Online Document Imaging
By John Fuex
As the Internet gains momentum as an application platform, those of us responsible for building, buying or otherwise supplying information infrastructures find ourselves scrambling to convert or replace legacy systems in order to take advantage of the collaborative power of the Web.
However, when it comes to the cornerstone application of litigation support -- image-enabled document databases -- the low bandwidth of the Internet can present major performance issues.
At the heart of the problem is the fact that the Internet is not yet a very efficient means for transmitting the large files typically associated with document imaging. Vendors have tried a variety of approaches to overcoming this limitation. Regardless of which side of the build/buy decision you fall on, it is important to have an understanding of how this problem is being addressed in order to make informed decisions on the most appropriate technology for your particular situation.
Because the problem of image delivery over the Internet is essentially that of limited bandwidth, the most direct answer is to increase the size of the "pipe" over which the information is carried, thus speeding image delivery. Increasing bandwidth improves application performance, but it comes at a cost. High-speed Internet connections typically have a high monthly cost, and may not be practical or possible for mobile/telecommuting employees or for satellite offices. However, when used in combination with other techniques, this can be a practical answer to performance problems. But this should not be the sole answer to the question of Image delivery speed.

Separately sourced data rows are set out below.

A slab (Ba6Hf24O103Si24Tl2), relaxed in r2SCAN:
159
Lattice="10.5 0 0 0 10.5 0 0 0 30" pbc="T T F"
O 8.751 1.072 5.447
O 0.899 1.515 5.564
O 9.747 3.645 5.655
O 7.981 8.925 5.725
O 6.188 0.344 5.925
O 9.071 6.394 5.931
O 3.649 1.097 5.979
Si 9.928 2.061 6.035
Si 7.746 10.481 6.165
O 7.373 4.471 6.304
Si 8.949 4.845 6.436
Si 2.13 1.106 6.563
Si 8.864 7.868 6.606
O 10.311 8.581 6.685
Si 5.07 1.144 6.777
O 5.533 2.681 6.944
O 1.906 10.106 7.139
Si 6.373 3.944 7.454
O 9.815 1.931 7.664
O 2.064 2.247 7.696
O 8.029 0.079 7.77
O 5.334 5.141 7.795
Si 0.784 9.171 7.822
O 9.45 4.824 7.993
O 8.181 7.773 8.091
O 4.922 0.519 8.277
O 1.421 7.861 8.508
Si 9.256 0.728 8.603
O 7.304 3.575 8.748
O 10.433 10.126 8.835
O 3.167 4.187 8.944
Si 4.35 5.271 9.064
O 3.718 6.763 9.143
Si 2.384 2.801 9.159
Si 8.473 4.597 9.272
O 7.675 5.916 9.748
Si 2.173 7.119 9.702
Si 8.148 7.461 9.651
Si 4.56 0.632 9.843
O 3.442 1.83 9.928
O 8.994 1.21 10.128
O 1.154 3.12 10.111
O 1.269 5.798 10.13
O 9.549 7.693 10.449
O 7.01 8.349 10.377
O 9.441 4.287 10.516
O 4.895 5.081 10.612
O 4.006 9.811 10.587
O 5.875 1.032 10.693
Si 0.548 4.49 10.767
O 2.035 8.294 10.793
Si 2.695 9.56 11.584
Si 9.274 0.904 11.721
O 1.967 0.409 11.839
Si 6.764 8.157 11.975
Si 9.712 8.251 11.993
O 9.764 9.875 11.965
Si 4.566 5.796 12.079
O 3.038 6.384 12.206
O 5.72 6.961 12.25
Si 6.248 0.658 12.252
O 7.812 1.086 12.424
O 0.774 4.363 12.353
O 10.136 2.029 12.482
O 6.174 9.547 12.539
Ba 3.11 2.499 12.628
O 8.234 7.84 12.652
O 0.468 7.571 12.766
O 2.883 8.804 13.077
O 4.718 4.697 13.214
Si 2.087 7.348 13.215
O 5.391 1.521 13.252
Si 0.122 3.269 13.474
Ba 7.069 3.645 13.452
O 9.433 3.97 14.272
O 1.352 2.906 14.428
O 2.113 6.803 14.714
Tl 5.291 8.462 14.978
O 6.32 4.21 15.782
Ba 3.875 5.137 15.789
Ba 0.371 5.036 16.215
O 5.116 10.443 16.247
Ba 2.722 10.226 16.339
Tl 7.593 10.103 16.413
O 8.791 6.583 16.881
O 5.624 6.745 16.933
Hf 7.184 5.475 17.026
O 2.739 3.353 17.393
Ba 5.375 2.212 17.645
O 7.615 3.834 18.29
O 3.243 0.926 18.508
O 7.501 0.981 18.499
O 0.033 3.601 18.528
Relaxed structures: Cmc21 K2S3(110) on P63mc InN(0001)A

2 cells of K2S3(110) on 8 of InN(0001)A, with [001] along [11-20]; the film is strained by +0.0% and −3.6% in the plane and +1.0% along its normal. The learned potential PET-MAD placed the film on the substrate, for up to three pairs of terminations. DFT then relaxed up to 6 Å on each side of the interface, with the rest of the substrate held and the rest of the film rigid, and the same atoms of each slab alone.

The interface (64 In, 32 K, 64 N and 48 S atoms), relaxed in r2SCAN+rVV10:
208
Lattice="7.0808 0 0 0 12.2644 0 0 0 60.48" pbc="T T F"
N 3.545 2.076 7.249
N 0.004 8.209 7.249
N 1.802 5.083 7.256
N 5.282 5.09 7.253
N 1.742 11.222 7.253
N 5.343 11.216 7.256
In 3.544 4.084 7.832
In 0.004 10.216 7.832
In 1.969 0.907 7.869
In 5.117 0.903 7.867
In 7.08 4.304 7.868
In 1.576 7.035 7.867
In 5.509 7.039 7.869
In 3.539 10.436 7.868
N 1.759 1.03 10.025
N 5.324 1.029 10.023
N 0 4.071 10.025
N 1.783 7.161 10.023
N 5.299 7.162 10.025
N 3.54 10.203 10.025
N 3.54 4.085 10.053
N 0 10.217 10.053
In 0 2.042 10.722
In 3.541 2.064 10.706
In 1.789 5.098 10.704
In 5.292 5.098 10.704
In 0.001 8.197 10.706
In 3.541 8.174 10.722
In 1.752 11.23 10.704
In 5.33 11.23 10.704
N 0 2.044 12.872
N 3.54 2.044 12.872
N 1.77 5.11 12.872
N 5.311 5.11 12.872
N 0 8.176 12.872
N 3.54 8.176 12.872
N 1.77 11.242 12.872
N 5.311 11.242 12.872
In 1.77 1.022 13.566
In 5.311 1.022 13.566
In 0 4.088 13.566
In 3.54 4.088 13.566
In 1.77 7.154 13.566
In 5.311 7.154 13.566
In 0 10.22 13.566
In 3.54 10.22 13.566
N 1.77 1.022 15.733
N 5.311 1.022 15.733
N 0 4.088 15.733
N 3.54 4.088 15.733
N 1.77 7.154 15.733
N 5.311 7.154 15.733
N 0 10.22 15.733
N 3.54 10.22 15.733
In 0 2.044 16.428
In 3.54 2.044 16.428
In 1.77 5.11 16.428
In 5.311 5.11 16.428
In 0 8.176 16.428
In 3.54 8.176 16.428
In 1.77 11.242 16.428
In 5.311 11.242 16.428
N 0 2.044 18.595
N 3.54 2.044 18.595
N 1.77 5.11 18.595
N 5.311 5.11 18.595
N 0 8.176 18.595
N 3.54 8.176 18.595
N 1.77 11.242 18.595
N 5.311 11.242 18.595
In 1.77 1.022 19.289
In 5.311 1.022 19.289
In 0 4.088 19.289
In 3.54 4.088 19.289
In 1.77 7.154 19.289
In 5.311 7.154 19.289
In 0 10.22 19.289
In 3.54 10.22 19.289
N 1.77 1.022 21.456
N 5.311 1.022 21.456
N 0 4.088 21.456
N 3.54 4.088 21.456
N 1.77 7.154 21.456
N 5.311 7.154 21.456
N 0 10.22 21.456
N 3.54 10.22 21.456
In 0 2.044 22.151
In 3.54 2.044 22.151
In 1.77 5.11 22.151
In 5.311 5.11 22.151
In 0 8.176 22.151
In 3.54 8.176 22.151
In 1.77 11.242 22.151
In 5.311 11.242 22.151
N 3.495 2.038 24.322
N 7.079 2.043 24.294
N 5.333 5.104 24.312
N 1.79 5.152 24.316
N 0.006 8.139 24.336
N 1.763 11.252 24.344
N 3.562 8.168 24.353
N 5.297 11.244 24.392
In 3.548 4.099 24.947
In 0.014 10.177 24.95
In 1.726 1.037 25.046
In 5.299 1.085 24.962
In 0.037 4.084 24.951
In 5.322 7.118 25.049
In 3.502 10.2 25.016
In 1.789 7.17 25.059
N 5.268 1.087 27.142
N 0.134 4.036 27.081
N 3.561 4.081 27.097
N 1.633 1.053 27.242
N 5.345 7.024 27.246
N 7.076 10.142 27.169
N 1.819 7.199 27.315
N 3.498 10.228 27.296
In 5.337 11.293 27.441
In 3.437 2.052 27.814
In 5.414 4.9 27.833
In 1.815 5.085 27.786
In 1.679 11.271 27.848
In 7.061 8.111 27.94
In 3.64 8.145 27.976
In 6.929 2.128 28.139
N 5.709 3.454 29.531
S 0.561 0.338 30.06
S 4.296 2.596 30.089
N 4.263 8.451 30.059
S 5.82 8.645 30.323
K 4.221 11.444 30.631
K 4.117 5.558 30.716
S 6.87 6.942 31.349
S 6.736 0.268 31.969
K 2.379 1.844 32.312
K 6.339 3.485 32.338
K 2.812 8.03 32.412
S 2.098 4.917 32.871
S 2.401 11.094 33.049
S 5.799 6.662 33.119
K 6.728 9.622 33.461
S 3.508 4.115 34.204
S 3.687 10.245 34.454
S 2.455 2.702 35.328
S 2.46 8.844 35.406
K 1.207 5.784 35.621
K 1.339 12.002 35.747
K 4.858 0.849 36.424
K 4.858 6.981 36.424
S 5.987 3.95 36.664
S 5.987 10.082 36.664
S 0.057 2.583 37.742
S 0.057 8.715 37.742
K 3.239 3.4 38.318
K 3.239 9.532 38.318
S 2.451 0.36 38.553
S 2.451 6.493 38.553
S 5.952 1.957 39.343
S 5.952 8.089 39.343
K 6.776 5.047 39.57
K 6.776 11.179 39.57
S 3.608 5.862 40.171
S 3.608 11.994 40.171
S 2.425 4.502 41.227
S 2.425 10.634 41.227
K 1.314 1.474 41.463
K 1.314 7.606 41.463
K 4.858 2.666 42.338
K 4.858 8.799 42.338
S 5.987 5.768 42.578
S 5.987 11.9 42.578
S 0.057 4.401 43.656
S 0.057 10.533 43.656
K 3.239 5.218 44.232
K 3.239 11.35 44.232
S 2.451 2.178 44.467
S 2.451 8.31 44.467
S 5.952 3.775 45.257
S 5.952 9.907 45.257
K 6.776 0.733 45.484
K 6.776 6.865 45.484
S 3.608 1.548 46.085
S 3.608 7.68 46.085
S 2.425 0.187 47.141
S 2.425 6.319 47.141
K 1.314 3.292 47.377
K 1.314 9.424 47.377
K 4.854 4.457 48.241
K 4.854 10.589 48.241
S 5.965 1.4 48.485
S 5.965 7.532 48.485
S 0.055 0.041 49.572
S 0.055 6.173 49.572
K 3.214 0.844 50.182
K 3.214 6.976 50.182
S 2.427 3.913 50.336
S 2.427 10.045 50.336
S 5.986 5.621 51.225
S 5.986 11.753 51.225
K 6.658 2.565 51.358
K 6.658 8.697 51.358
S 3.469 3.278 52.034
S 3.469 9.41 52.034
K 1.497 5.324 53.15
K 1.497 11.456 53.15
S 2.142 2.235 53.235
S 2.142 8.367 53.235

The strained slab of Cmc21 K2S3(110) alone (32 K and 48 S atoms), relaxed in r2SCAN+rVV10:
80
Lattice="7.0808 0 0 0 12.2644 0 0 0 35.84" pbc="T T F"
S 5.74 1.829 6.607
S 5.739 7.961 6.608
K 5.045 4.873 6.683
K 5.045 11.005 6.683
S 7.055 0.746 7.794
S 7.055 6.879 7.794
K 3.155 1.492 8.455
K 3.154 7.624 8.456
S 2.457 4.572 8.613
S 2.457 10.704 8.613
S 5.994 0.14 9.493
S 5.994 6.272 9.493
K 6.789 3.199 9.636
K 6.789 9.331 9.637
S 3.63 3.99 10.248
S 3.629 10.122 10.249
S 2.446 2.637 11.331
S 2.446 8.769 11.331
K 1.354 5.715 11.583
K 1.354 11.848 11.582
K 4.877 0.775 12.44
K 4.877 6.908 12.44
S 6.006 3.877 12.68
S 6.006 10.009 12.68
S 0.076 2.51 13.758
S 0.076 8.642 13.758
K 3.258 3.327 14.333
K 3.258 9.459 14.333
S 2.47 0.287 14.569
S 2.47 6.42 14.569
S 5.971 1.884 15.358
S 5.971 8.016 15.358
K 6.795 4.974 15.586
K 6.795 11.106 15.586
S 3.627 5.789 16.186
S 3.627 11.921 16.186
S 2.443 4.428 17.242
S 2.443 10.561 17.242
K 1.333 1.401 17.478
K 1.333 7.533 17.478
K 4.877 2.593 18.353
K 4.877 8.725 18.353
S 6.006 5.695 18.594
S 6.006 11.827 18.594
S 0.076 4.327 19.672
S 0.076 10.46 19.672
K 3.258 5.144 20.247
K 3.258 11.277 20.247
S 2.47 2.105 20.483
S 2.47 8.237 20.483
S 5.971 3.702 21.272
S 5.971 9.834 21.272
K 6.795 0.659 21.5
K 6.795 6.792 21.5
S 3.627 1.474 22.1
S 3.627 7.607 22.1
S 2.443 0.114 23.156
S 2.443 6.246 23.156
K 1.333 3.218 23.392
K 1.333 9.351 23.392
K 4.872 4.384 24.257
K 4.872 10.516 24.257
S 5.984 1.326 24.5
S 5.984 7.459 24.5
S 0.074 6.1 25.587
S 0.074 12.232 25.587
K 3.233 0.77 26.197
K 3.233 6.903 26.197
S 2.446 3.84 26.352
S 2.446 9.972 26.352
S 6.005 5.548 27.241
S 6.005 11.68 27.241
K 6.677 2.492 27.373
K 6.677 8.624 27.373
S 3.488 3.204 28.049
S 3.488 9.337 28.049
K 1.516 5.251 29.165
K 1.516 11.383 29.165
S 2.16 2.162 29.251
S 2.16 8.294 29.251

The interface (64 In, 32 K, 64 N and 48 S atoms), relaxed in r2SCAN+rVV10:
208
Lattice="7.0808 0 0 0 12.2644 0 0 0 61.44" pbc="T T F"
In 5.3 1.017 6.945
In 1.76 7.149 6.945
N 5.31 1.019 9.137
N 1.769 7.151 9.137
N 7.08 4.084 9.346
N 3.539 10.216 9.346
N 1.77 1.018 9.351
N 3.542 4.084 9.351
N 5.31 7.15 9.351
N 0.002 10.217 9.351
In 0.01 2.048 9.813
In 3.529 2.047 9.817
In 1.77 5.094 9.815
In 5.311 5.106 9.758
In 3.55 8.18 9.813
In 7.07 8.179 9.817
In 1.771 11.238 9.758
In 5.311 11.226 9.815
N 3.55 2.038 12.017
N 7.071 2.038 12.014
N 1.77 5.12 12.016
N 5.31 5.11 12
N 0.009 8.171 12.017
N 3.531 8.17 12.014
N 1.77 11.242 12
N 5.311 11.252 12.016
In 1.77 1.017 12.634
In 3.544 4.089 12.634
In 7.077 4.089 12.634
In 5.311 7.149 12.634
In 0.004 10.221 12.634
In 3.537 10.221 12.634
In 5.311 1.021 12.665
In 1.771 7.153 12.665
N 1.77 1.022 14.822
N 5.311 1.022 14.822
N 0 4.088 14.822
N 3.54 4.088 14.822
N 1.77 7.154 14.822
N 5.311 7.154 14.822
N 0 10.22 14.822
N 3.54 10.22 14.822
In 0 2.044 15.517
In 3.54 2.044 15.517
In 1.77 5.11 15.517
In 5.311 5.11 15.517
In 0 8.176 15.517
In 3.54 8.176 15.517
In 1.77 11.242 15.517
In 5.311 11.242 15.517
N 0 2.044 17.684
N 3.54 2.044 17.684
N 1.77 5.11 17.684
N 5.311 5.11 17.684
N 0 8.176 17.684
N 3.54 8.176 17.684
N 1.77 11.242 17.684
N 5.311 11.242 17.684
In 1.77 1.022 18.378
In 5.311 1.022 18.378
In 0 4.088 18.378
In 3.54 4.088 18.378
In 1.77 7.154 18.378
In 5.311 7.154 18.378
In 0 10.22 18.378
In 3.54 10.22 18.378
N 1.77 1.022 20.545
N 5.311 1.022 20.545
N 0 4.088 20.545
N 3.54 4.088 20.545
N 1.77 7.154 20.545
N 5.311 7.154 20.545
N 0 10.22 20.545
N 3.54 10.22 20.545
In 0 2.044 21.24
In 3.54 2.044 21.24
In 1.77 5.11 21.24
In 5.311 5.11 21.24
In 0 8.176 21.24
In 3.54 8.176 21.24
In 1.77 11.242 21.24
In 5.311 11.242 21.24
N 0 2.044 23.407
N 3.54 2.044 23.407
N 1.77 5.11 23.407
N 5.311 5.11 23.407
N 0 8.176 23.407
N 3.54 8.176 23.407
N 1.77 11.242 23.407
N 5.311 11.242 23.407
In 1.77 1.022 24.101
In 5.311 1.022 24.101
In 0 4.088 24.101
In 3.54 4.088 24.101
In 1.77 7.154 24.101
In 5.311 7.154 24.101
In 0 10.22 24.101
In 3.54 10.22 24.101
N 5.299 1.026 26.241
N 1.785 7.158 26.241
N 1.769 1.046 26.283
N 0.014 4.084 26.285
N 3.536 4.08 26.263
N 5.316 7.17 26.28
N 3.546 10.214 26.259
N 7.073 10.206 26.283
In 5.302 5.111 26.871
In 1.779 11.247 26.858
In 3.573 2.045 27.011
In 7.037 2.023 26.981
In 1.795 5.147 26.984
In 0.044 8.143 26.988
In 3.516 8.175 26.999
In 5.295 11.274 26.969
N 5.309 5.116 29.093
N 1.79 5.164 29.128
N 3.533 8.187 29.142
N 1.765 11.26 29.079
N 5.302 11.262 29.106
N 3.555 2.048 29.164
N 7.017 2.037 29.175
N 0.06 8.146 29.185
In 0.052 4.097 29.437
In 7.04 10.205 29.429
In 1.755 1.079 29.482
In 5.312 7.199 29.507
In 3.509 4.077 29.685
In 3.565 10.215 29.654
K 5.274 0.948 30.903
K 1.847 7.197 30.949
S 3.217 10.681 32.135
S 3.468 4.653 32.171
S 4.499 9.265 33.033
S 4.662 3.247 33.174
S 7.037 0.812 33.737
K 0.806 3.826 33.694
S 7.05 6.915 33.725
K 0.64 9.961 33.75
S 3.561 2.643 34.813
S 3.535 8.776 34.795
K 4.327 5.765 34.922
K 4.278 11.86 34.873
S 1.104 0.31 35.401
S 1.118 6.456 35.405
S 7.052 5.13 36.557
S 7.022 11.27 36.566
K 5.99 2.087 36.817
K 5.988 8.21 36.831
K 2.405 3.356 37.688
K 2.405 9.489 37.688
S 3.534 0.326 37.928
S 3.534 6.458 37.928
S 4.684 5.091 39.007
S 4.684 11.223 39.007
K 0.785 5.907 39.582
K 0.785 12.04 39.582
S 7.078 2.868 39.818
S 7.078 9 39.818
S 3.499 4.465 40.607
S 3.499 10.597 40.607
K 4.322 1.423 40.835
K 4.322 7.555 40.835
S 1.155 2.238 41.435
S 1.155 8.37 41.435
S 7.052 0.877 42.491
S 7.052 7.009 42.491
K 5.942 3.982 42.727
K 5.942 10.114 42.727
K 2.405 5.174 43.602
K 2.405 11.306 43.602
S 3.534 2.143 43.842
S 3.534 8.275 43.842
S 4.684 0.776 44.92
S 4.684 6.908 44.92
K 0.785 1.593 45.496
K 0.785 7.725 45.496
S 7.078 4.686 45.731
S 7.078 10.818 45.731
S 3.499 0.15 46.521
S 3.499 6.283 46.521
K 4.322 3.24 46.748
K 4.322 9.373 46.748
S 1.155 4.055 47.349
S 1.155 10.188 47.349
S 7.052 2.695 48.405
S 7.052 8.827 48.405
K 5.942 5.799 48.641
K 5.942 11.931 48.641
K 2.4 0.833 49.505
K 2.4 6.965 49.505
S 3.512 3.907 49.749
S 3.512 10.04 49.749
S 4.683 2.549 50.836
S 4.683 8.681 50.836
K 0.761 3.352 51.446
K 0.761 9.484 51.446
S 7.054 0.289 51.6
S 7.054 6.421 51.6
S 3.533 1.996 52.49
S 3.533 8.128 52.49
K 4.205 5.072 52.622
K 4.205 11.205 52.622
S 1.016 5.785 53.298
S 1.016 11.918 53.298
K 6.124 1.7 54.414
K 6.124 7.832 54.414
S 6.769 4.743 54.5
S 6.769 10.875 54.5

By attacking this problem from the other side of the equation, the importance of the connection speed can be diminished by decreasing the size of the images being transferred. This technique is especially attractive because of the potential for cost savings realized through reduced storage requirements, decreased load on the server, and server side bandwidth savings. There are two methods for reducing the size of the image file:
- Reduce the amount of information: There are several methods by which the image quality can be reduced within an acceptable range in order to reduce the overall size of the image file. However, most of these techniques work only on color images, and are ineffective with the bi-tonal (black and white) images that comprise the bulk of legal document collections. The approach that most significantly reduces the size of images and works for both color and bitonal images is adjusting the resolution of the image. By simply scanning images at 200 DPI (dots per inch) rather than 300 DPI you can generally expect to see around a 30 percent reduction in file size (in TIFF G4 format). Because a computer monitor can only display around 200 dpi, this should not visibly affect the quality of your images. As an added bonus, scanning at this lower resolution will improve the throughput of your scanners and result in better OCR accuracy in most cases.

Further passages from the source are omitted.